Hard to see how somebody writing as the Great War of 1945 ends couldn't be thinking of the parallel.

It's not all strictly annalistic. There's stuff on Aragorn and Arwen's wooing, and various pretty drily discursive paragraphs on factual matter, leavened by some barebones storytelling: (that said, I found A:III, 'Durin's Folk', rather affecting this time through). But the main effect of appendices A and B is to suggest that temporal chronology provides a grid into which may be fitted the flux of character-based narration. Appendix C, a series of four Shire family trees, provides another grid. Appendix D' Shire Calendar', is yet another (the fact that this one looks like an exercise in regularising our own calendar, such that 365-and-a-fraction days might be disposed into 12 uniformly 30-day months, with two special days -- Christmassy Yule, and Midsummery Lithe -- added in, only reinforces the procrustean flavour of all this. Appendices E and F, on writing and 'languages', provide some lovely invented orthography, although looking at this again I'm surprised I didn't realise how much this is also a sort of Shavian exercise in regularising the haphazard alphabet anglophone writers like JRRT are lumbered with.

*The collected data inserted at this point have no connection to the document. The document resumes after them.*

Calculations on a nanosheet of In1 Sb1 Se1 Te2 (space group R3m, #160) (layer count 1) with HSE03 (remark: doubtful) yield an electron affinity of 4.75 eV.
Calculations on a (0001)-oriented lonsdaleite germanium surface (10.0-Å-thick slab passivated with hydrogen) with rSCAN yield an electron affinity of 4.23 eV.
With HSE06@PBE, we obtain for a (001)-oriented K2NiF4-type barium orthostannate surface (d<sub>slab</sub> = 19.8 Å) an electron affinity of 0.90 eV.
With r²SCAN, we obtain for a (010)-oriented Ge1 N4 Si1 Sn1 surface (space group P2<sub>1</sub>/m, #11) (d<sub>slab</sub> = 4.7 Å) an electron affinity of 5.64 eV.
With PW91, we obtain for a (0001)-oriented alpha-quartz silicon dioxide surface (space group P3<sub>2</sub>21, #154) (d<sub>slab</sub> = 5.4 Å) an electron affinity of 4.34 eV. When SiO2 (amorphous) is measured, the electron affinity is 0.9 eV (300 K, approximate).
Calculations on a (110)-oriented Pb2 Se2 Sn1 Te1 surface (space group I4/mmm, #139) (d<sub>slab</sub> = 12.2 Å) with r²SCAN yield an electron affinity of 3.42 eV.
With r2SCAN+D3(BJ), we obtain for a sheet of Ga2TeSe (space group Cm) (4 layers) (remark: doubtful) an electron affinity of 4.70 eV.
With r²SCAN, we obtain for a nanosheet of 3R-MoSSe (layer count 1) (remark: doubtful) an electron affinity of 3.67 eV.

Now, all of has something to do with one of JRRT's core textual strategies, namely the creation of a sense of 'deep past' underlying the detailed present-day action of the novel. Which is well, and fine, and powerful; and which isn't as dissipated by the density of detail as you might think. But to end with this material counterweights the book in a backward-oriented, small-c conservative sort of way. Which is probably a suitable note on which to end this year's re-read of Lord of the Rings.

3 comments:

Chris said...

What always strikes me when I read the appendices (and I nearly always do, maybe next time I'll read them first) is how they finish the work on a note of falsehood. That wasn't Samwise Gamgee, that was Banazîr Galbasi, son of Ranugad? And yet, I'm not sure I would prefer them rearranged so that Appendix B became F even if it seems to be more fitting for an ending.

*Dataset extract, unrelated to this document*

At the r2SCAN level, Zr4Ti3VAs4 (C2/m, #12) shows a DOS near EF (about ±0.4 eV) of 0.512 states/eV per atom, a highest zone-center phonon frequency of the computed cell of 347.9 cm⁻¹ and an energy relative to the composition-weighted average of ZrTiAs and ZrVAs in their I4/mmm forms of -4.399 meV atom⁻¹.
According to HSE12s, NiCuGaAl (F-43m, #216) has a computed E_gap of 0.00 eV.
At the r2SCAN level, HfSn2 (I4/mcm) shows a lowest q = 0 optical phonon frequency ν_opt (minus sign if imaginary) of 58.64 cm⁻¹.
At the r2SCAN level, TiV5Al2C4 (P3m1, #156) shows a DOS near EF (about ±0.4 eV) of 0.430 states/eV per atom.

The Spirit of Creative Writing said...

Hi Chris: yes, you're absolutely right, and moreover you recall me to myself. Glancing again at my lengthy post I see I don't really pull my argument together. But it would be just that; the Appendices are a kind of narrative kink, or conjurer's reveal: 'you thought the novel was about X? Aha, it's all about something quite other!' The final deflating revelation that the names we have come to love have no relation to the actual names is part of that.

Armitaj said...

I've read LotR several times (and listened to the Radio4 dramatisation more) but not in an edition with the appendices and so never read them and was unaware of the Banazîr Galbasi stuff. But I quite like the idea... it gives a twist to the idea that these people are simply small and cosy 18thC squirelings; in fact, they are something stranger, and calling them names like Samwise is a kind of translation into terms we can understand.

It reminds me slightly of Vinge's A Deepness In The Sky, where we spend some time with aliens who in many ways act just like us inside their own world; but it turns out they are arachnid types in a very alien environment, and the story we've been hearing about and from them has been translated into cosier human terms by the humans monitoring them from space.